**Aim of the exercise:**
The answer is a stretch of the material below, returned exactly: the line containing "only) at 5 eV 11", the line containing "Answer: reflectance at", and all lines between.

____

Simulation summary

| compound | space group | case | measured | theory | remark | result |
|---|---|---|---|---|---|---|
| Li2AuTaSe2S2 | Fmm2 | - | - | PET-MAD-S 1.6 (machine-learned potential) | - | average volume per atom 23.5 Å³/atom |
| Ir2PtAl3 | P4/mmm | - | - | DFT-LDA | - | bulk modulus B_0 239 GPa |
| CoSc2O | R-3m | under uniaxial strain of -3% in the [0001] direction | - | PET-OMat-S (machine-learned potential) | - | average volume per atom 14.3 Å³/atom |
| Si5Ge6C | Pm | - | - | HSE12 | - | average volume per atom 19.5 Å³/atom |
| CeSeF | P6_3/mmc | - | - | r²SCAN | - | ΔE_f -3.16 eV per atom |
| TlAlPo2 | I4/mcm | +1.5% equibiaxial strain in (001) | - | GGA-PBEsol | - | average volume per atom 32.2 Å³/atom |
| SnPt2SSe5 | P3m1 | - | - | r2SCAN+D3(BJ) | - | a 3.731 angstrom; unit-cell parameter c 16.70 angstrom; density ρ 7.722 g/cm³; mean nearest-neighbour (NN) spacing 2.550 angstrom; minimum first-shell coordination distance d_min of Sn 2.597 angstrom; maximum first-shell bond length around tin 2.684 angstrom |
| Ga5NAs3Sb | R3m | - | - | HSE | doubtful: it includes the strain energy of another functional's geometry | ΔE_f -0.18 eV per atom |
| Cd2Sn2PSb3 | C2 | +2.4% biaxial strain in (001), no Poisson relaxation | - | GGA-PBEsol | - | strain energy 11.05 meV/atom; ⟨σ_∥⟩ (tension positive) 2.301 GPa |
| MnIrNiAl | Pmmm | - | - | HSE | doubtful: it relaxed to a cell whose proportions differ from the given one's by over 8% | ΔE_f -0.72 eV per atom |
| MnCo4Ga3 | Pmmm | - | - | GGA-PBEsol | - | average DOS within approximately ±0.2 eV of the Fermi level 0.553 states/eV per atom; DOS spin polarization near E_F 43.56 %; largest on-site spin moment 2.822 Bohr magnetons |
| rock-salt columbium carbide | - | - | volume 11.16 Å³/atom (diffraction) | SevenNet-l3i5 (machine-learned potential) | - | average volume per atom 11.4 Å³/atom |
| CaPdO3 | P6_3/mmc | pressurized to 8 GPa | - | HSE | - | a 5.134 angstrom; unit-cell parameter c 5.181 angstrom; density ρ 5.462 g/cm³; mean nearest-neighbour (NN) spacing 2.084 angstrom; minimum first-shell coordination distance d_min of O 1.963 angstrom; maximum first-shell bond length around oxygen 1.963 angstrom |
| Cu6PbWS8 | F-43m | - | - | PET-OMAD-S (machine-learned potential) | - | lowest Γ-point phonon frequency excluding acoustic modes (imaginary reported as negative) 52.56 cm-1 |
| magnesium metasilicate ilmenite | - | - | MgSiO3 (enstatite, Pbca): band gap 8.8 eV (300 K, normal-incidence specular reflectance) | HSE | - | calculated bandgap 8.20 eV |
| Ag3CuRu2 | Amm2 | +1.5% biaxial strain in the (001) plane, other dimensions held | - | DFT-LDA | - | average DOS within approximately ±0.2 eV of the Fermi level 1.397 states/eV per atom; DOS spin polarization near E_F -8.76 %; largest on-site spin moment 0.417 Bohr magnetons |
| Cd2SeO | P-4m2 | - | - | r²SCAN | - | bulk modulus B_0 72 GPa |
| HfSSe | - | sheet | - | GGA-PBEsol | - | conduction band minimum below the vacuum level 5.03 eV |
| Al3P2As | C2/m | C2/m order | - | LAK | doubtful: it includes the strain energy of another functional's geometry | configurational energy (Immm ordering taken as zero) 1.221 meV/atom |
| Cs2GaInI6 | P4/mmm | on the lattice of Cs2LuInI6 | - | r²SCAN | - | mean nearest-neighbour (NN) spacing 3.297 angstrom; mean Ga-site bond distance (CN = 6) 3.186 angstrom |
| C8H8BrNO2 | P2_1 | pressurized to 4 GPa | C8H8BrNO2 (P21) at ambient pressure: volume 10.97 Å³/atom (296 K, diffraction) | r2SCAN+D3(BJ) | - | average volume per atom 8.6 Å³/atom |
| BaCa3O4 | Pm-3m | - | - | WC | - | Voigt-Reuss-Hill Poisson ratio ν_VRH 0.247; polycrystalline P-wave velocity 6.548 km s⁻¹; v_t (polycrystal) 3.795 km s⁻¹; elastic Debye temperature θ_D 498.2 K |
| GdCr2Ge2 | I4/mmm | - | - | rMS-RPBEl | - | ΔE_f -0.45 eV per atom |
| V6PdPt | Pm-3 | - | - | revTPSS | - | calculated bandgap 0.00 eV |
| Pd4Cd3 | R-3 | - | - | GGA-PBEsol | - | calculated bandgap 0.00 eV |
| Zn3Sn3Se4Te2 | C2/m | - | - | r²SCAN | - | average DOS within approximately ±0.4 eV of the Fermi level 0.215 states/eV per atom |
| Pb3V2O7 | I4/mmm | - | - | r²SCAN | - | density ρ 8.983 g/cm³; mean nearest-neighbour (NN) spacing 2.114 angstrom; a 3.876 angstrom; unit-cell parameter c 20.56 angstrom; average distance from the Pb site to its first coordination shell 2.718 angstrom |
| CaY2Au2AgIn3 | Ima2 | - | - | BEEF-vdW | doubtful: it includes the strain energy of another functional's geometry | ΔE_f -0.58 eV per atom |
| Pd5AgP | P4/mmm | - | - | DFT-LDA | - | average DOS within approximately ±0.2 eV of the Fermi level 0.469 states/eV per atom |
| Mg2Y3 | P4/mmm | - | - | r²SCAN | doubtful | 193 nm refractive index 1.290 |
| AgAlSiTe4 | I-4 | under uniaxial strain of +2.4% in the [001] direction | - | HSE | - | average volume per atom 31.2 Å³/atom |
| A15 wolfram | - | -1.5% [110] uniaxial strain, lateral dimensions fixed | - | r²SCAN | - | strain energy 5.998 meV/atom; tension-positive uniaxial stress -7.968 GPa |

DFT results

Task: estimate the r2SCAN meta-GGA result for NbHfSc2N4 [No. 10].
Answer: unscreened intraband plasma energy 5.83 eV, lowest principal unscreened plasma frequency 5.00 eV, lowest plasmon frequency 2.62 eV, width Δ(ħω) of the transparency band above the plasmon 0.00 eV, −ε′/ε″ (633 nm) 1.7 and solar energy absorption of an opaque layer 34 %

Q: What does r2SCAN meta-GGA give for SnGaHf4C2 [No. 187]?
A: The elastic stiffness constant C11 is 295 GPa, the elastic stiffness constant C12 is 75.6 GPa, the elastic stiffness constant C13 is 83.6 GPa, the elastic stiffness constant C33 is 277 GPa and the elastic stiffness constant C44 is 106 GPa.

Task: estimate the r2SCAN meta-GGA result for Nb4ZrS8 [No. 194].
Answer: solar energy absorption of an opaque layer 61 %, light transmittance τv of a 10 nm layer 36 %, width of the photon-energy range with hyperbolic dispersion 0.00 eV and ⟨ε2^inter⟩ (800–2500 nm) 6.8

Task: estimate the r2SCAN+rVV10 result for C13H15ClN2O [No. 4].
Answer: pressure coefficient of the band gap dE_g/dP -92.6 meV/GPa, calculated dE_g/d ln V 1.25 eV, calculated V(∂Eg^dir/∂V) 1.25 eV and modulus of hydrostatic compression 13.5 GPa

Task: estimate the r2SCAN meta-GGA result for In2RhY5 [No. 55].
Answer: imaginary dielectric function ε2 (interband only) at 0.5 eV 68, imaginary dielectric function ε2 (interband only) at 0.75 eV 38, imaginary dielectric function ε2 (interband only) at 1 eV 33, imaginary dielectric function ε2 (interband only) at 1.25 eV 28, imaginary dielectric function ε2 (interband only) at 1.5 eV 21 and imaginary dielectric function ε2 (interband only) at 2 eV 16

Task: estimate the r2SCAN meta-GGA result for Ba3Ir2H12 [P-3m1].
Answer: m*_DOS (electrons) 2.4 mₑ, Nc at 300 K 9.3e+19 cm^-3, energy offset of the second conduction band from the first 0.69 eV, mh* 18 mₑ, hole DOS mass mdh 30 mₑ and 300 K effective density of valence-band states NV 4.1e+21 cm^-3

Q: What does r2SCAN+rVV10 give for iodine pentachloride (ICl5) [No. 6]?
A: The formation energy per atom is -0.20 eV per atom.

Task: estimate the r2SCAN meta-GGA result for Pd14AgAl [Amm2].
Answer: Pd–Al nearest-neighbor distance 2.72 Å, distance between nearest palladium atoms 2.73 Å and Pd–Ag nearest-neighbor distance 2.74 Å

Q: What does r2SCAN+rVV10 give for Hg3AsSe4Br [No. 186]?
A: The average net Bader charge per Hg atom is 0.46 e, the average net Bader charge per As atom is 0.55 e, the average net Bader charge per Se atom is -0.34 e and the average net Bader charge per Br atom is -0.58 e.

Task: estimate the r2SCAN meta-GGA result for RhFeMnSi [No. 216].
Answer: imaginary dielectric function ε2 (interband only) at 3 eV 17 and imaginary dielectric function ε2 (interband only) at 5 eV 11

Task: estimate the r2SCAN meta-GGA result for AuAg2Mg [No. 123].
Answer: reflectance at 450 nm 84 %, reflectance at 550 nm 88 %, reflectance at 633 nm 85 % and reflectance at 650 nm 84 %

Task: estimate the r2SCAN meta-GGA result for PdNiTi2Ge2 [No. 6].
Answer: effective mass of electrons at an angle of 16° to the normal of the (100) plane 0.83 mₑ, effective mass of electrons along the crystallographic b axis 1.3 mₑ and conduction-band effective mass at 16° from the c axis 1.4 mₑ

Q: What does r2SCAN meta-GGA give for BaInSn3 [Cmcm]?
A: The real part of the dielectric function at 633 nm is 0.95 and the optical dielectric constant (imaginary part, 633 nm) is 24.

Task: estimate the r2SCAN meta-GGA result for Ti6ScGe4 [No. 166].
Answer: unscreened plasma frequency 2.82 eV, root mean square (RMS) electron velocity on the Fermi surface 2.70 ×10⁵ m/s, figure of merit ρ0λ 17.8 ×10⁻¹⁶ Ω m², smallest principal plasma frequency 1.88 eV, maximum Drude plasma frequency 3.19 eV and ρλ product along the best axis 14.1 ×10⁻¹⁶ Ω m²

Q: What does r2SCAN meta-GGA give for Dy2Mo3O10(SeO3)2·H2O [No. 11]?
A: The formation energy per atom is -2.10 eV per atom.

Q: What does r2SCAN+rVV10 give for SnY3Se2 [No. 71]?
A: The average net Bader charge per Y atom is 1.71 e, the average net Bader charge per Sn atom is -2.01 e and the average net Bader charge per Se atom is -1.57 e.

Q: What does r2SCAN+rVV10 give for BeAgCsCl4 [No. 11]?
A: The conduction-band effective mass is 0.55 mₑ.

Q: What does r2SCAN meta-GGA give for AlRuHf [No. 189]?
A: The average volume per atom is 16.6 Å^3/atom.

Q: What does r2SCAN meta-GGA give for CuMnHf2 [No. 123]?
A: The real part of the dielectric function at 633 nm is 1.1 and the optical dielectric constant (imaginary part, 633 nm) is 14.

Task: estimate the r2SCAN meta-GGA result for SnAu6Ag2 [No. 12].
Answer: real part of the dielectric function at 633 nm -19 and optical dielectric constant (imaginary part, 633 nm) 14

Task: estimate the r2SCAN meta-GGA result for Pt4RuTa5 [No. 123].
Answer: imaginary dielectric function ε2 (interband only) at 3 eV 14 and imaginary dielectric function ε2 (interband only) at 5 eV 12

Q: What does r2SCAN meta-GGA give for IrRuLuBa3O9 [No. 186]?
A: The mean atoms-in-molecules (AIM) basin volume for Ba is 22.4 Å³, the mean atoms-in-molecules (AIM) basin volume for Lu is 11.2 Å³, the mean atoms-in-molecules (AIM) basin volume for Ru is 9.7 Å³, the mean atoms-in-molecules (AIM) basin volume for Ir is 11.5 Å³ and the mean atoms-in-molecules (AIM) basin volume for O is 12.7 Å³.

Q: What does r2SCAN+U shifted to the HSE06 gap give for CeTlBr4 [No. 15]?
A: The refractive index extrapolated to infinite wavelength is 1.80, the electronic contribution to the dielectric constant is 3.23, the refractive index at 589 nm is 1.83, the optical anisotropy Δn in the long-wavelength limit is 0.037, the birefringence at a wavelength of 589 nm is 0.040 and the reciprocal dispersive power is 36.

Task: estimate the r2SCAN+U result for SrMgMnP2O8 [No. 2].
Answer: elastic stiffness constant C11 160 GPa, elastic stiffness constant C12 71.2 GPa, elastic stiffness constant C13 54.1 GPa, elastic stiffness constant C22 82.0 GPa, elastic stiffness constant C23 71.3 GPa and elastic stiffness constant C33 140 GPa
formula  space group  case  theory  remark  result
Sc$_{3}$Ni$_{7}$P$_{4}$  C2/m, monoclinic  substitutional platinum on the nickel site (site 2 of 4), sublattice concentration 1/14  LDA  -  electronic density of states near the Fermi level (within about 0.4 eV) 0.596 states/eV per atom
CaTiF$_{6}$  Fm$\bar{3}$m, cubic  substitutional oxygen on the fluorine site, sublattice concentration 1/24  SevenNet-l3i5 (machine-learned potential)  -  substitution energy 3.51 eV
3R-CuInO$_{2}$  -  substitutional bromine on the oxygen site, sublattice concentration 1/14  r²SCAN  -  substitution energy 4.01 eV
Y$_{8}$CuAs$_{3}$Te$_{4}$  R$\bar{3}$m, rhombohedral  substitutional selenium on the tellurium site (site 1 of 2), sublattice concentration 1/8  PBEsol  -  calculated energy separation between the highest filled and lowest empty states 0.000 eV
Y$_{3}$Ag$_{2}$Al  P4/mmm, tetragonal  substitutional zinc on the silver site, sublattice concentration 1/8  MACE-MPA-0 (machine-learned potential)  -  substitution energy -0.03 eV
Rb$_{2}$PdF$_{2}$Cl$_{2}$  Cmmm, orthorhombic  substitutional selenium on the chlorine site, sublattice concentration 1/8  RS-DDH  -  calculated maximum bandgap in the neighbourhood of the Fermi energy 3.538 eV; calculated energy separation between the highest filled and lowest empty states 3.538 eV; total spin magnetic moment of the cell 1 μB; max. atomic spin moment m$_{s}$ 0.506 μB
TlCrO$_{2}$Cl$_{2}$  Pmm2, orthorhombic  ultrathin sheet, 2-layer stack  vdW-DF2  -  max. atomic spin moment m$_{s}$ 2.767 μB
ScGeSe$_{3}$  Cmc2$_{1}$, orthorhombic  -  HSEsol  -  electronic density of states near the Fermi level (within about 0.2 eV) 0.189 states/eV per atom
LiBH$_{4}$ phase III  -  neutral lithium monovacancy, periodic cell with 48 atoms  PBEsol  doubtful  total spin magnetic moment of the cell 0.333 μB; max. atomic spin moment m$_{s}$ 0.022 μB
Ag$_{2}$F$_{5}$  P$\bar{1}$, triclinic  substitutional zinc on the silver site (site 3 of 4), sublattice concentration 1/8  PBEsol  -  average distance from the dopant site to its 4 nearest neighbors 1.970 Å; change in average atomic volume -6.543 %
Mg$_{2}$Pb$_{4}$S$_{5}$Se  Pmm2, orthorhombic  -  r²SCAN  -  lattice constant a 3.993 Å; lattice parameter b 5.892 Å; lattice constant c 12.40 Å
Ca$_{2}$LaGa$_{6}$ (10$\bar{1}$0)  P6/mmm, hexagonal  film 6.4 angstroms in thickness  r²SCAN  -  surface energy 1.15 J/m2
VSbO5  C2/c  neutral Cu interstitial, 28-atom cell, from the pure elements  PBEsol  -  energy of formation 0.47 eV
Ga6Al2NP7  Pm  neutral Ga vacancy (site 4 of 6), 32-atom cell  DD-r2SCANH  doubtful: the moment doesn't fit the electron count, so bands are partly filled on this k-mesh  calculated maximum bandgap in the neighbourhood of the Fermi energy 0.559 eV; calculated energy separation between the highest filled and lowest empty states 0.000 eV; total spin magnetic moment of the cell 2 μB; max. atomic spin moment m$_{s}$ 0.712 μB
AuCoS$_{2}$  R$\bar{3}$m, rhombohedral  -  PBEsol  -  bulk modulus K 120 GPa
Nb$_{4}$Mn$_{5}$Al (110)  P4/mmm, tetragonal  film 4.3 angstroms in thickness  r²SCAN  doubtful  work function 4.35 eV
FeRh2Pt  I-4m2  (100) surface, 3.8 Å film  PBEsol+SOC  -  work function 5.07 eV
Ti$_{2}$V$_{3}$Mo$_{2}$  C2/m, monoclinic  -  HSE12s  -  mean atomic volume 14.6 Å3/atom
TiSi3O8  Immm  -  PBEsol  -  mean atomic volume 8.5 Å3/atom
TaNb$_{3}$Ti$_{2}$C$_{6}$  C2/m, monoclinic  -  r²SCAN  -  electronic density of states near the Fermi level (within about 0.4 eV) 0.318 states/eV per atom
Ni$_{2}$Sn$_{3}$  -  slab cut parallel to the (0001) plane, thickness: approx. 11 Å  LDA  -  work function 4.33 eV
ordered Sr$_{0.375}$Ca$_{0.625}$  Cmmm, orthorhombic  -  PBEsol  -  formation energy per atom 0.01 eV atom⁻¹
HfTaNb$_{2}$C$_{4}$  R3m, rhombohedral  -  PET-MAD-S 1.6 (machine-learned potential)  -  bulk modulus K 240 GPa
Ba$_{2}$Pt$_{3}$Zn$_{6}$  P31m, trigonal  neutral hydrogen interstitial, supercell size: 33 atoms, reference: pure elements  PET-OMAD-S (machine-learned potential)  -  energy of formation -0.34 eV
K$_{5}$AuI$_{4}$  I4/mmm, tetragonal  neutral potassium monovacancy (next to 6 I), periodic cell with 30 atoms  r²SCAN  -  mean radial shift ⟨Δr⟩ of the defect's first neighbours (negative if inward) 0.048 Å; largest atomic shift in the host crystal 0.134 Å
CaYAgS$_{3}$ (100)  P2$_{1}$/m, monoclinic  film 7.3 angstroms in thickness  LDA  doubtful: it includes the strain energy of another functional's geometry  surface energy 1.06 J/m2
Ca4BiTe2Br  I4/mmm  I substituting for Te, 1 in 10  r2SCAN+D4  -  calculated maximum bandgap in the neighbourhood of the Fermi energy 1.415 eV; calculated energy separation between the highest filled and lowest empty states 0.000 eV
MgBeSi$_{2}$P$_{4}$  I$\bar{4}$, tetragonal  -  r²SCAN  -  formation energy per atom -0.44 eV atom⁻¹
Bi$_{4}$O$_{4}$TeS  Cmmm, orthorhombic  -  MACE-MPA-0 (machine-learned potential)  -  polycrystalline transverse sound velocity 1.501 km s⁻¹; elastic-constant Debye temperature T$_{D}$ 188.6 K
Y$_{2}$Rh$_{3}$GaGe$_{4}$  P$\bar{4}$m2, tetragonal  substitutional lead on the gallium site, sublattice concentration 1/4  HISS  -  electronic density of states near the Fermi level (within about 0.4 eV) 0.319 states/eV per atom
TiSi$_{2}$C$_{3}$ (11$\bar{2}$0)  P3m1, trigonal  film 6.3 angstroms in thickness  vdW-DF3-opt1  -  electron affinity χ 4.10 eV
Mg$_{2}$ZnWO$_{6}$  R3, rhombohedral  substitutional gold on the magnesium site (site 2 of 2), sublattice concentration 1/8  HSE06  doubtful: it includes the strain energy of another functional's geometry  substitution energy 8.35 eV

____

**Task response:**
Answer: imaginary dielectric function ε2 (interband only) at 3 eV 17 and imaginary dielectric function ε2 (interband only) at 5 eV 11

Task: estimate the r2SCAN meta-GGA result for AuAg2Mg [No. 123].
Answer: reflectance at 450 nm 84 %, reflectance at 550 nm 88 %, reflectance at 633 nm 85 % and reflectance at 650 nm 84 %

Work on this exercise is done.